Most food courts are deserted in the afternoon. Perhaps what they need to do is similar to what was done in Dublin, and make the food court 50% airside.

Lowering the charges in the short term car park would also encourage people to spend.
€1 spent in a car park goes directly into the pockets of the airport.

€1 spent in a coffee shop - maybe only 5c to 10c goes into the pockets of the airport.


The deliberate decision to discourage meeters and greeters to visit the airport by not including a viewing area
Ryan, I doubt that anyone took a deliberate decision to discourage meeters and greeters.

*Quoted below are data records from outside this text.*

Simulation summary

With HSE06 on r²SCAN geometries, we obtain for an In atom (bonded to 5 O; 2.79 Å from the defect) at interstitial H (charge -1; as H on metal; nearest metals In at 1.8 Å, In at 2.8 Å, Ga at 3.0 Å, Zn at 3.2 Å and In at 3.3 Å) in low-density a-InGaZnO4 model with ρ = 5.24 g·cm⁻³ (remark: such values missed their lab check, which had only other elements; a learned potential made the glass; usually not the lowest form at this charge; includes a lasting rearrangement of the glass) a quadrupole coupling C_Q of ¹¹⁵In of 238 MHz.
Simulation summary

Calculations on gaseous ScBr3 (10 Pa in 100 Pa of N2) with PBE0-D3(BJ) (remark: not checked against measurements) yield a log₁₀ of the equilibrium monomer fraction on a formula-unit basis at 100 °C of -6.9, a log₁₀ of the equilibrium monomer fraction on a formula-unit basis at 200 °C of -4.0, a log₁₀ of the equilibrium monomer fraction on a formula-unit basis at 300 °C of -2.2 and a log₁₀ of the equilibrium monomer fraction on a formula-unit basis at 400 °C of -0.8.

With CCSD(T)//PBE0-D3(BJ), we obtain for gaseous RhCl(PF3)2 (10 Pa in 100 Pa of N2) (remark: not checked against measurements) a log₁₀ of the equilibrium monomer fraction on a formula-unit basis at 100 °C of -9.8, a log₁₀ of the equilibrium monomer fraction on a formula-unit basis at 200 °C of -6.2, a log₁₀ of the equilibrium monomer fraction on a formula-unit basis at 300 °C of -3.9 and a log₁₀ of the equilibrium monomer fraction on a formula-unit basis at 400 °C of -2.3.

With PBE0-D3(BJ), we obtain for gaseous CuI (10 Pa in 100 Pa of N2) (remark: not checked against measurements) a log₁₀ of the equilibrium monomer fraction on a formula-unit basis at 100 °C of -16.2, a log₁₀ of the equilibrium monomer fraction on a formula-unit basis at 200 °C of -11.1, a log₁₀ of the equilibrium monomer fraction on a formula-unit basis at 300 °C of -7.8 and a log₁₀ of the equilibrium monomer fraction on a formula-unit basis at 400 °C of -5.4.

Calculations on gaseous Ru(CO)4 (10 Pa in 100 Pa of N2) with ωB97M(2)//PBE0-D3(BJ) (remark: not checked against measurements; far from the other functionals) yield a log₁₀ of the equilibrium monomer fraction on a formula-unit basis at 100 °C of -12.2, a log₁₀ of the equilibrium monomer fraction on a formula-unit basis at 200 °C of -7.5, a log₁₀ of the equilibrium monomer fraction on a formula-unit basis at 300 °C of -4.5 and a log₁₀ of the equilibrium monomer fraction on a formula-unit basis at 400 °C of -2.4.

With ωB97M-V//PBE0-D3(BJ), we obtain for gaseous AlH(CH3)2 (10 Pa in 100 Pa of N2) (remark: not checked against measurements) a log₁₀ of the equilibrium monomer fraction on a formula-unit basis at 100 °C of -3.0, a log₁₀ of the equilibrium monomer fraction on a formula-unit basis at 200 °C of -0.9, a log₁₀ of the equilibrium monomer fraction on a formula-unit basis at 300 °C of 0.0 and a log₁₀ of the equilibrium monomer fraction on a formula-unit basis at 400 °C of 0.0.

With r2SCAN-D4//PBE0-D3(BJ), we obtain for gaseous MoOCl3 (10 Pa in 100 Pa of N2) (remark: not checked against measurements; a ground state's spin is unsure) a log₁₀ of the equilibrium monomer fraction on a formula-unit basis at 100 °C of 0.0, a log₁₀ of the equilibrium monomer fraction on a formula-unit basis at 200 °C of 0.0, a log₁₀ of the equilibrium monomer fraction on a formula-unit basis at 300 °C of 0.0 and a log₁₀ of the equilibrium monomer fraction on a formula-unit basis at 400 °C of 0.0.

Calculations on gaseous Co(CO)4 (10 Pa in 100 Pa of N2) with CCSD(T)//PBE0-D3(BJ) (remark: not checked against measurements; a large T1 diagnostic) yield a log₁₀ of the equilibrium monomer fraction on a formula-unit basis at 100 °C of -1.1, a log₁₀ of the equilibrium monomer fraction on a formula-unit basis at 200 °C of 0.0, a log₁₀ of the equilibrium monomer fraction on a formula-unit basis at 300 °C of 0.0 and a log₁₀ of the equilibrium monomer fraction on a formula-unit basis at 400 °C of 0.0.

With CCSD(T)//PBE0-D3(BJ), we obtain for gaseous WOF4 (10 Pa in 100 Pa of N2) (remark: not checked against measurements) a log₁₀ of the equilibrium monomer fraction on a formula-unit basis at 100 °C of 0.0, a log₁₀ of the equilibrium monomer fraction on a formula-unit basis at 200 °C of 0.0, a log₁₀ of the equilibrium monomer fraction on a formula-unit basis at 300 °C of 0.0 and a log₁₀ of the equilibrium monomer fraction on a formula-unit basis at 400 °C of 0.0.

Calculations on gaseous MoF5 (10 Pa in 100 Pa of N2) with ωB97M(2)//PBE0-D3(BJ) (remark: not checked against measurements; a ground state's spin is unsure) yield a log₁₀ of the equilibrium monomer fraction on a formula-unit basis at 100 °C of -2.8, a log₁₀ of the equilibrium monomer fraction on a formula-unit basis at 200 °C of -0.2, a log₁₀ of the equilibrium monomer fraction on a formula-unit basis at 300 °C of 0.0 and a log₁₀ of the equilibrium monomer fraction on a formula-unit basis at 400 °C of 0.0.

Calculations on gaseous Al(CH3)2Cl (10 Pa in 100 Pa of N2) with PBE0-D3(BJ) (remark: not checked against measurements) yield a log₁₀ of the equilibrium monomer fraction on a formula-unit basis at 100 °C of -2.3, a log₁₀ of the equilibrium monomer fraction on a formula-unit basis at 200 °C of -0.4, a log₁₀ of the equilibrium monomer fraction on a formula-unit basis at 300 °C of 0.0 and a log₁₀ of the equilibrium monomer fraction on a formula-unit basis at 400 °C of 0.0.

Calculations on gaseous RhCl3 (10 Pa in 100 Pa of N2) with ωB97M(2)//PBE0-D3(BJ) (remark: not checked against measurements; a ground state's spin is unsure) yield a log₁₀ of the equilibrium monomer fraction on a formula-unit basis at 100 °C of -8.0, a log₁₀ of the equilibrium monomer fraction on a formula-unit basis at 200 °C of -4.9, a log₁₀ of the equilibrium monomer fraction on a formula-unit basis at 300 °C of -2.9 and a log₁₀ of the equilibrium monomer fraction on a formula-unit basis at 400 °C of -1.5.

With r2SCAN-D4//PBE0-D3(BJ), we obtain for gaseous NbI5 (10 Pa in 100 Pa of N2) (remark: not checked against measurements) a log₁₀ of the equilibrium monomer fraction on a formula-unit basis at 100 °C of 0.0, a log₁₀ of the equilibrium monomer fraction on a formula-unit basis at 200 °C of 0.0, a log₁₀ of the equilibrium monomer fraction on a formula-unit basis at 300 °C of 0.0 and a log₁₀ of the equilibrium monomer fraction on a formula-unit basis at 400 °C of 0.0.

Calculations on gaseous MoCl4 (10 Pa in 100 Pa of N2) with CCSD(T)//PBE0-D3(BJ) (remark: not checked against measurements; a ground state's spin is unsure) yield a log₁₀ of the equilibrium monomer fraction on a formula-unit basis at 100 °C of 0.0, a log₁₀ of the equilibrium monomer fraction on a formula-unit basis at 200 °C of 0.0, a log₁₀ of the equilibrium monomer fraction on a formula-unit basis at 300 °C of 0.0 and a log₁₀ of the equilibrium monomer fraction on a formula-unit basis at 400 °C of 0.0.

Calculations on gaseous Nb(CH3O)5 (10 Pa in 100 Pa of N2) with ωB97M-V//PBE0-D3(BJ) (remark: not checked against measurements) yield a log₁₀ of the equilibrium monomer fraction on a formula-unit basis at 100 °C of -2.4, a log₁₀ of the equilibrium monomer fraction on a formula-unit basis at 200 °C of -0.3, a log₁₀ of the equilibrium monomer fraction on a formula-unit basis at 300 °C of 0.0 and a log₁₀ of the equilibrium monomer fraction on a formula-unit basis at 400 °C of 0.0.

With ωB97M-V//PBE0-D3(BJ), we obtain for gaseous RuF5 (10 Pa in 100 Pa of N2) (remark: not checked against measurements; spin-contaminated; a ground state's spin is unsure) a log₁₀ of the equilibrium monomer fraction on a formula-unit basis at 100 °C of -6.2, a log₁₀ of the equilibrium monomer fraction on a formula-unit basis at 200 °C of -3.1, a log₁₀ of the equilibrium monomer fraction on a formula-unit basis at 300 °C of -1.3 and a log₁₀ of the equilibrium monomer fraction on a formula-unit basis at 400 °C of -0.1.

With PBE0-D3(BJ), we obtain for gaseous Ta(CH3O)5 (10 Pa in 100 Pa of N2) (remark: not checked against measurements) a log₁₀ of the equilibrium monomer fraction on a formula-unit basis at 100 °C of -1.8, a log₁₀ of the equilibrium monomer fraction on a formula-unit basis at 200 °C of -0.1, a log₁₀ of the equilibrium monomer fraction on a formula-unit basis at 300 °C of 0.0 and a log₁₀ of the equilibrium monomer fraction on a formula-unit basis at 400 °C of 0.0.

The era of meeters and greeters in Ireland has long gone. The last time I was in Shannon I poped up to the viewing gallery, and spent 30 minutes up there on a phone conversation, and I was the only person using the viewing gallery at the time - this was a weekend summer morning, and the airport was, for once, 'busy'.


cork, it lost €14 million in 2011
Thats over €10 per departing passenger.

I think it will also depend how aggressive the DAA would want to be in using Cork to compete with Shannon once it leaves the DAA group. Look at London, LGW has been very aggressively marketed and does seem to be hurting STN, but also LHR to a lesser extent. It will be interesting to see how the DAA will compete with SNN.
The DAA is still owned by the same person that owns Shannon, so you may find that DAA is forced by its shareholder to go easy on the west coast. I'm not sure if there is much more to be gained from Shannon in Cork. The Shannon European market is basically gone, and the UK routes are quite well established, usually by the same carrier operating the routes in Cork. Competition works both ways, so expect SNN to push hard for Wizz for example.

Airports need to be aggressive with ancillary revenue. In my opinion there is significant room for growth of Duty Free and retail spend at ORK.
Brian - thats a very easy sentance to say,

but the reality of a recession means that people don't spend.

Starbucks and Subway are gone, the food court closes early
Means too many Catering options.

as does duty free
Means that its not profitable to keep it open. More space = more staff = more construction costs.

Manchester terminal 1 is a great example of airport retail, it is a bit of a labyrnth to get through, but the environment is nice and the products are really well merchandised
You are comparing a major terminal airport with significant traffic to a regional airport with just over 1m departing passengers.

Dublin T2 is also better than ORK in this respect
Someone told me that the DAA are global airport retailers, and retailing in T2 is superb.

In the current enviornment airlines do not want to pay their way.
In the current environment, nobody wants to pay their way.

I believe that the airport will have to look at other revenue streams. In retailing, people would have to spend an extra €100 each in shops and dutyfree to make up the short fall.